The plane ascended and we exchanged knowing looks, while observing the empty middle seat. We had lucked out and both took advantage of the extra space. I sat my manuscript on one side and she put her small bag of snacks on the other. Nearing thirty thousand feet, I tried to relax and think about how much fun I was going to have on the trip. I picked up my manuscript and began reading. It’s the third Cass and Nick book. I recently completed it and am now in the editing phase. I’m really pleased at how the story has evolved with many juicy twists and turns.
By the time I had reached the second chapter, we had run into some turbulence—heavy turbulence. I looked toward the nurse who had the window seat and she had dozed off. There it was again—bumping, shaking, dipping. Okay, what can I do? I’m thirty thousand feet in the air. There’s nothing I can do. I realize turbulence is normal, but who’s to say what impact it might have on the plane I was riding? Maybe there was some mechanical weakness. Who could be one hundred percent sure that the next bump wouldn’t send us into a nose dive? It’s moments like these that make me not want to fly.
I sat there wondering what the other passengers were thinking. Most were talking, sleeping, or eating, seemingly oblivious to the plane’s hiccups. And that’s when tragedy usually strikes— when you’re least expecting it. I imagined a survivor saying, “I was talking with my friend, listening to my fav tunes on my iPod when the captain yelled over the intercom that the plane was going down.” I wondered how I would react if the plane was crashing. Would I scream and yell. I hoped not.
What I did do was accept the fact that I was in the sky powerless and that God held the plane and everyone on board in His hands and that it was His call as to whether or not we would go down and if we did, who would die and who would survive.

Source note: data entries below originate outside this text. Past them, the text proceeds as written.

Ga 9 15.58 -0.163

One Sb vacancy (As6Ga36P27Sb2, charge -1), loosely relaxed in r2SCAN+rVV10:
71
Lattice="0 11.6738 0 10.1138 5.8369 -0.0008 0.001 0 -12.8545" pbc="T T T"
Ga 5.723 5.838 -12.852
Ga 5.766 9.774 -12.819
Ga 5.761 13.595 -12.801
Ga 9.351 11.662 -12.574
P 2.259 3.885 -10.503
P 5.593 5.82 -10.473
P 2.246 7.788 -10.498
P 5.555 9.766 -10.454
P 2.124 11.672 -10.47
Sb 8.864 8.055 -10.412
P 5.539 13.567 -10.436
Sb 8.883 15.285 -10.412
Ga 0.877 5.824 -10.083
Ga 4.343 11.663 -9.761
Ga 4.479 3.884 -9.719
Ga 4.483 7.756 -9.723
Ga 1.188 1.979 -9.595
Ga 1.19 9.69 -9.578
Ga 7.726 5.825 -9.505
Ga 7.672 10.354 -9.495
Ga 7.68 12.997 -9.49
P 0.982 5.834 -7.444
As 4.475 3.888 -7.262
As 4.471 7.778 -7.264
As 4.462 11.675 -7.274
P 1.099 1.942 -7.212
P 1.109 9.737 -7.202
P 7.827 9.772 -7.16
P 7.845 13.589 -7.16
P 7.859 5.839 -7.149
Ga 2.142 3.945 -6.498
Ga 2.141 7.727 -6.499
Ga 5.638 5.833 -6.393
Ga 8.97 7.816 -6.426
Ga 5.628 9.739 -6.369
Ga 2.198 11.682 -6.387
Ga 8.979 11.675 -6.355
Ga 5.643 13.607 -6.371
Ga 8.977 15.542 -6.422
P 2.25 3.899 -4.089
P 2.253 7.767 -4.092
P 5.631 5.826 -4.035
P 8.989 7.797 -4.018
P 5.648 9.734 -4
P 2.242 11.673 -4.024
P 9.052 11.663 -3.993
P 5.648 13.592 -4.001
P 8.992 15.53 -4.017
Ga 1.136 1.959 -3.253
Ga 4.506 3.874 -3.291
Ga 7.878 5.825 -3.25
Ga 4.508 7.779 -3.291
Ga 1.14 9.709 -3.26
Ga 1.185 5.834 -3.223
Ga 7.901 9.765 -3.166
Ga 4.491 11.664 -3.247
Ga 7.898 13.559 -3.163
P 1.149 1.959 -0.873
P 7.921 5.836 -0.876
P 1.309 5.85 -0.868
P 1.156 9.732 -0.88
As 4.584 3.865 -0.836
As 4.594 7.823 -0.836
P 7.999 9.838 -0.768
As 4.51 11.686 -0.801
P 7.998 13.513 -0.759
Ga 9.016 7.808 -0.148
Ga 9.027 15.541 -0.15
Ga 2.29 3.86 -0.016
Ga 2.296 7.837 -0.017
Ga 2.189 11.683 -0.005
Au 1.459 5.893 8.293
Au 4.372 5.893 8.294
Au 7.291 5.893 8.296
Au 2.918 8.417 8.292
Au 6.633 -2.903 10.748
Au 2.261 -0.379 10.744
Au 5.179 -0.378 10.746
Au 8.092 -0.379 10.747
Au 0.802 2.147 10.744
Au 3.719 2.147 10.746
Au 6.635 2.144 10.745
Au 2.262 4.674 10.746
Au 5.174 4.674 10.745
Au 8.093 4.672 10.748
Au 0.803 7.196 10.748
Au 3.718 7.197 10.747
Au 5.176 -2.062 13.137
Au 8.093 -2.062 13.134
Au 0.803 0.463 13.133
Au 3.719 0.465 13.134
Au 6.633 0.463 13.134
Au 2.262 2.989 13.134
Au 5.177 2.989 13.135
Au 8.095 2.988 13.133
Au 0.802 5.513 13.137
Au 3.717 5.513 13.134
Au 6.635 5.516 13.133
Au 2.26 8.04 13.134
Au 8.093 -3.747 15.511
Au 3.721 -1.222 15.512
Au 6.633 -1.219 15.516
Au 2.261 1.305 15.511
Au 5.178 1.306 15.516
Au 8.093 1.303 15.514
Au 0.802 3.833 15.512
Au 3.72 3.831 15.516
Au 6.634 3.83 15.51
Au 2.26 6.354 15.516
Au 5.175 6.358 15.514
Au 0.802 8.882 15.511
Au 6.64 -2.906 17.898
Au 2.264 -0.382 17.885
Au 5.177 -0.38 17.897
Au 8.094 -0.377 17.895
Au 3.714 2.144 17.897
Au 6.634 2.147 17.895
Au 0.801 2.152 17.885
Au 2.26 4.674 17.897
Au 5.176 4.672 17.895
Au 8.088 4.67 17.886
Au 0.803 7.203 17.898
Au 3.72 7.198 17.895
Au 5.177 -2.063 20.282
Au 8.088 -2.054 20.282
S 0.802 0.463 20.282
Au 3.727 0.462 20.283
Au 6.634 0.465 20.282
Au 2.264 2.996 20.283
Au 5.177 2.989 20.282
Au 8.09 2.981 20.281
Au 0.802 5.515 20.282
Au 3.719 5.513 20.282
Au 6.627 5.515 20.281
Au 2.265 8.032 20.282

A guest at one site (Au107S), relaxed in r2SCAN with the slip held:
108
Lattice="8.7494 -5.0515 0 0 10.1029 0 0.802 0.4631 21.5242" pbc="T T T"
Au 5.836 -1.683 1.125
Au 8.749 -1.684 1.132
Au 1.46 0.841 1.128
Au 4.373 0.843 1.125
Au 7.288 0.841 1.127
Au 2.916 3.366 1.134
Au 5.829 3.369 1.125
Au 8.752 3.367 1.126
Au 1.458 5.896 1.12
Au 4.375 5.89 1.127
Au 7.292 5.896 1.129
Au 2.917 8.418 1.128
Au 8.76 -3.363 3.507
Au 4.38 -0.848 3.491
Au 7.293 -0.839 3.512
Au 2.909 1.69 3.506
Au 5.823 1.684 3.504
Au 8.748 1.679 3.502
Au 1.457 4.22 3.503
Au 4.373 4.215 3.515
Au 7.287 4.203 3.491
Au 2.916 6.731 3.503
Au 5.844 6.735 3.505
Au 1.456 9.256 3.507
Au 7.321 -2.526 5.894
Au 2.919 0.016 5.863
Au 5.831 -0.01 5.876
Au 8.758 0.002 5.893
Au 1.458 2.5 5.923
Au 4.347 2.532 5.888
Au 7.274 2.524 5.862
Au 5.835 5.043 5.883
Au 2.902 5.057 5.897
Au 8.748 5.065 5.871
Au 1.455 7.59 5.888
Au 4.396 7.567 5.857
Au 3.048 8.436 8.238
Au 8.787 -1.666 8.272
Au 5.921 -1.597 8.284
Au 4.421 0.912 8.255
Au 7.312 0.927 8.269
Au 2.869 3.388 8.273
Au 5.743 3.445 8.289
Au 8.616 3.384 8.283
Au 1.463 5.966 8.283
Au 4.368 5.976 8.282
Au 7.248 5.954 8.273
S 1.451 0.234 8.59
Au 6.655 -2.901 10.738
Au 5.181 -0.375 10.73
Au 8.101 -0.395 10.717
Au 6.632 2.134 10.735
Au 0.824 2.165 10.711
Au 3.74 2.165 10.724
Au 2.268 4.676 10.723
Au 5.171 4.691 10.751
Au 8.034 4.662 10.813
Au 0.782 7.181 10.759
Au 3.716 7.198 10.76
Au 2.267 -0.386 10.864
Au 5.181 -2.055 13.131
Au 8.093 -2.059 13.127
Au 3.732 0.466 13.142
Au 6.652 0.46 13.123
Au 2.265 2.979 13.118
Au 5.182 2.984 13.134
Au 0.811 5.503 13.135
Au 3.713 5.508 13.137
Au 0.777 0.481 13.158
Au 8.093 2.982 13.154
Au 6.614 5.528 13.159
Au 2.257 8.037 13.155
Au 8.091 -3.742 15.527
Au 3.72 -1.22 15.525
Au 6.636 -1.22 15.509
Au 2.262 1.305 15.515
Au 5.179 1.302 15.509
Au 8.096 1.303 15.516
Au 0.806 3.826 15.509
Au 3.718 3.827 15.512
Au 6.632 3.829 15.522
Au 2.259 6.358 15.515
Au 5.171 6.359 15.518
Au 0.801 8.885 15.53
Au 6.633 -2.903 17.898
Au 2.259 -0.377 17.899
Au 5.182 -0.379 17.891
Au 8.094 -0.378 17.887
Au 0.802 2.149 17.897
Au 3.718 2.146 17.892
Au 6.635 2.145 17.894
Au 2.261 4.672 17.89
Au 5.176 4.674 17.893
Au 8.089 4.674 17.901
Au 0.801 7.195 17.901
Au 3.719 7.193 17.897
Au 5.176 -2.062 20.273
Au 8.095 -2.06 20.274
Au 0.802 0.465 20.277
Au 3.721 0.463 20.271
Au 6.637 0.462 20.273
Au 2.262 2.99 20.273
Au 5.174 2.99 20.272
Au 8.092 2.988 20.274
Au 0.8 5.512 20.275
Au 3.719 5.512 20.277
Au 6.632 5.514 20.276
Au 2.262 8.041 20.271

A guest at one site (Au107S), relaxed in r2SCAN with the slip held:
108
Lattice="8.7494 -5.0515 0 0 10.1029 0 0.802 0.4631 21.5242" pbc="T T T"
Au 5.836 -1.692 1.123
Au 8.764 -1.684 1.124
Au 1.451 0.834 1.104
Au 4.374 0.835 1.12
Au 7.299 0.835 1.107
Au 2.927 3.375 1.129
Au 5.822 3.375 1.128
Au 8.735 3.366 1.121
Au 1.46 5.899 1.137
Au 4.375 5.904 1.129
Au 7.289 5.9 1.136
Au 2.915 8.41 1.12
Au 8.756 -3.37 3.504
Au 4.376 -0.837 3.496
Au 7.315 -0.848 3.471
Au 2.914 1.695 3.478
Au 5.832 1.7 3.475
Au 8.743 1.68 3.502
Au 1.487 4.216 3.516
Au 7.264 4.218 3.509
Au 2.927 6.734 3.519
Au 5.825 6.736 3.522
Au 1.435 9.255 3.468
Au 4.374 4.181 3.555
Au 2.809 0.004 5.845
Au 5.944 0.027 5.841
Au 7.291 -2.436 5.885
Au 8.815 0.082 5.899
Au 1.447 2.595 5.888
Au 7.308 2.597 5.877
Au 2.95 5.062 5.899
Au 5.802 5.066 5.894
Au 8.685 5.136 5.897
Au 4.381 7.635 5.893
Au 1.466 7.655 5.879
S 4.345 1.935 6.247
Au 5.831 -1.675 8.294
Au 8.731 -1.698 8.292
Au 1.419 0.831 8.305
Au 7.329 0.844 8.302
Au 2.885 3.377 8.322
Au 5.857 3.397 8.295
Au 8.761 3.353 8.278
Au 1.479 5.885 8.287
Au 4.369 5.888 8.272
Au 7.267 5.894 8.285
Au 2.918 8.43 8.283
Au 4.399 0.835 8.481
Au 6.648 -2.916 10.749
Au 2.272 -0.372 10.747
Au 6.624 2.141 10.747
Au 5.182 4.675 10.747
Au 8.105 4.664 10.736
Au 0.805 7.199 10.738
Au 3.724 7.188 10.734
Au 5.171 -0.406 10.8
Au 8.087 -0.383 10.761
Au 0.803 2.152 10.753
Au 3.696 2.183 10.826
Au 2.253 4.689 10.765
Au 5.179 -2.072 13.143
Au 8.091 -2.063 13.139
Au 0.802 0.46 13.133
Au 8.095 2.987 13.128
Au 0.799 5.523 13.137
Au 3.723 5.516 13.141
Au 6.642 5.509 13.135
Au 2.264 8.04 13.127
Au 3.711 0.461 13.167
Au 6.633 0.464 13.152
Au 2.247 2.998 13.165
Au 5.185 2.993 13.155
Au 8.094 -3.746 15.511
Au 3.718 -1.229 15.523
Au 6.637 -1.228 15.523
Au 2.255 1.306 15.525
Au 5.176 1.306 15.527
Au 8.096 1.308 15.514
Au 0.796 3.837 15.525
Au 3.718 3.835 15.525
Au 6.638 3.831 15.52
Au 2.259 6.361 15.512
Au 5.18 6.353 15.517
Au 0.804 8.88 15.511
Au 6.638 -2.908 17.899
Au 2.258 -0.38 17.893
Au 5.177 -0.38 17.891
Au 8.093 -0.377 17.898
Au 0.799 2.146 17.897
Au 3.716 2.148 17.901
Au 6.636 2.147 17.896
Au 2.263 4.676 17.897
Au 5.178 4.673 17.9
Au 8.091 4.674 17.892
Au 0.803 7.198 17.892
Au 3.717 7.196 17.9
Au 5.177 -2.06 20.266
Au 8.095 -2.064 20.271
Au 0.796 0.464 20.267
Au 3.72 0.46 20.27
Au 6.634 0.461 20.272
Au 2.262 2.992 20.274
Au 5.177 2.987 20.274
Au 8.091 2.991 20.271
Au 0.807 5.517 20.27
Au 3.719 5.515 20.282
Au 6.636 5.515 20.282
Au 2.256 8.039 20.269

A guest at one site (Au107S), relaxed in r2SCAN with the slip held:
108
Lattice="8.7494 -5.0515 0 0 10.1029 0 0.802 0.4631 21.5242" pbc="T T T"
Au 4.386 0.837 0.977
Au 5.829 -1.683 1.14
Au 1.432 0.835 1.12
Au 7.287 0.845 1.141
Au 2.908 3.395 1.119
Au 5.844 3.385 1.118
Au 8.755 3.355 1.131
Au 1.454 5.879 1.134
Au 4.388 5.896 1.135
Au 7.301 5.903 1.135
Au 2.908 8.401 1.117
Au 8.754 -1.688 1.151
S 3.415 1.396 3.223
Au 8.753 -3.334 3.519
Au 7.248 -0.815 3.526
Au 8.676 1.728 3.531
Au 1.43 4.194 3.519
Au 4.319 4.255 3.528
Au 7.248 4.304 3.513
Au 2.814 6.725 3.511
Au 5.763 6.775 3.532
Au 1.39 9.284 3.527
Au 4.314 -0.931 3.576
Au 5.876 1.779 3.576
Au 7.295 -2.52 5.895
Au 2.904 0.008 5.941
Au 5.831 -0.001 5.924
Au 8.745 -0.007 5.897
Au 1.479 2.516 5.865
Au 4.365 2.536 5.943
Au 7.308 2.542 5.947
Au 2.896 5.033 5.898
Au 5.833 5.043 5.913
Au 8.757 5.078 5.901
Au 4.368 7.549 5.944
Au 1.464 7.583 5.908
Au 5.835 -1.693 8.301
Au 8.734 -1.679 8.301
Au 4.382 0.841 8.304
Au 7.299 0.841 8.307
Au 1.459 0.855 8.295
Au 2.902 3.363 8.296
Au 5.846 3.372 8.322
Au 8.761 3.381 8.299
Au 1.451 5.894 8.285
Au 4.366 5.877 8.303
Au 7.289 5.898 8.289
Au 2.92 8.409 8.314
Au 2.255 -0.376 10.746
Au 5.177 -0.381 10.745
Au 0.803 2.146 10.742
Au 3.716 2.145 10.747
Au 2.26 4.673 10.737
Au 8.089 4.674 10.745
Au 0.806 7.201 10.744
Au 6.64 -2.907 10.75
Au 8.095 -0.375 10.759
Au 6.635 2.142 10.756
Au 5.173 4.673 10.756
Au 3.722 7.198 10.755
Au 5.181 -2.063 13.135
Au 8.096 -2.065 13.134
Au 0.801 0.466 13.133
Au 3.716 0.461 13.132
Au 6.634 0.46 13.138
Au 2.257 2.991 13.133
Au 5.174 2.987 13.133
Au 8.093 2.988 13.131
Au 0.808 5.518 13.13
Au 3.715 5.516 13.134
Au 6.637 5.515 13.131
Au 2.259 8.04 13.132
Au 8.091 -3.748 15.516
Au 3.717 -1.224 15.508
Au 6.642 -1.223 15.512
Au 2.258 1.305 15.508
Au 5.176 1.305 15.507
Au 8.099 1.301 15.508
Au 0.801 3.833 15.519
Au 3.717 3.833 15.505
Au 6.635 3.834 15.505
Au 2.259 6.358 15.517
Au 5.18 6.361 15.508
Au 0.798 8.878 15.507
Au 6.638 -2.901 17.895
Au 2.253 -0.385 17.875
Au 5.178 -0.38 17.877
Au 8.092 -0.378 17.905
Au 0.804 2.147 17.89
Au 3.716 2.149 17.878
Au 6.638 2.148 17.874
Au 2.261 4.671 17.891
Au 5.181 4.682 17.875
Au 8.091 4.67 17.89
Au 0.799 7.192 17.893
Au 3.719 7.201 17.892
Au 3.691 0.447 20.229
Au 5.178 3.02 20.228
Au 5.181 -2.06 20.273
Au 8.104 -2.062 20.279
Au 0.797 0.452 20.262
Au 6.637 0.462 20.258
Au 2.266 2.986 20.271
Au 8.092 2.984 20.271
Au 0.805 5.505 20.282
Au 3.725 5.525 20.262
Au 6.644 5.529 20.27
Au 2.251 8.024 20.268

In that moment, looking over my life, all I could think about was how great it’s been. It hasn’t been perfect. I’ve experienced my share of tragedy, but for the most part, I have no complaints. If God wanted to take me on that day, I would have been okay with his decision.
As a writer, I’m clearly aware that every good story has to come to an end. My life is a story, and yes, one day it will have to come to an end. I’m here writing this blog, so obviously it didn’t end last week, but one day it will. I’m just glad to know that so far I’ve been immensely blessed and I’m trusting, when I come to the end of the final chapter, God will be waiting for me with open arms, a smile on His face, and the following words in His mouth, “Well done, daughter!”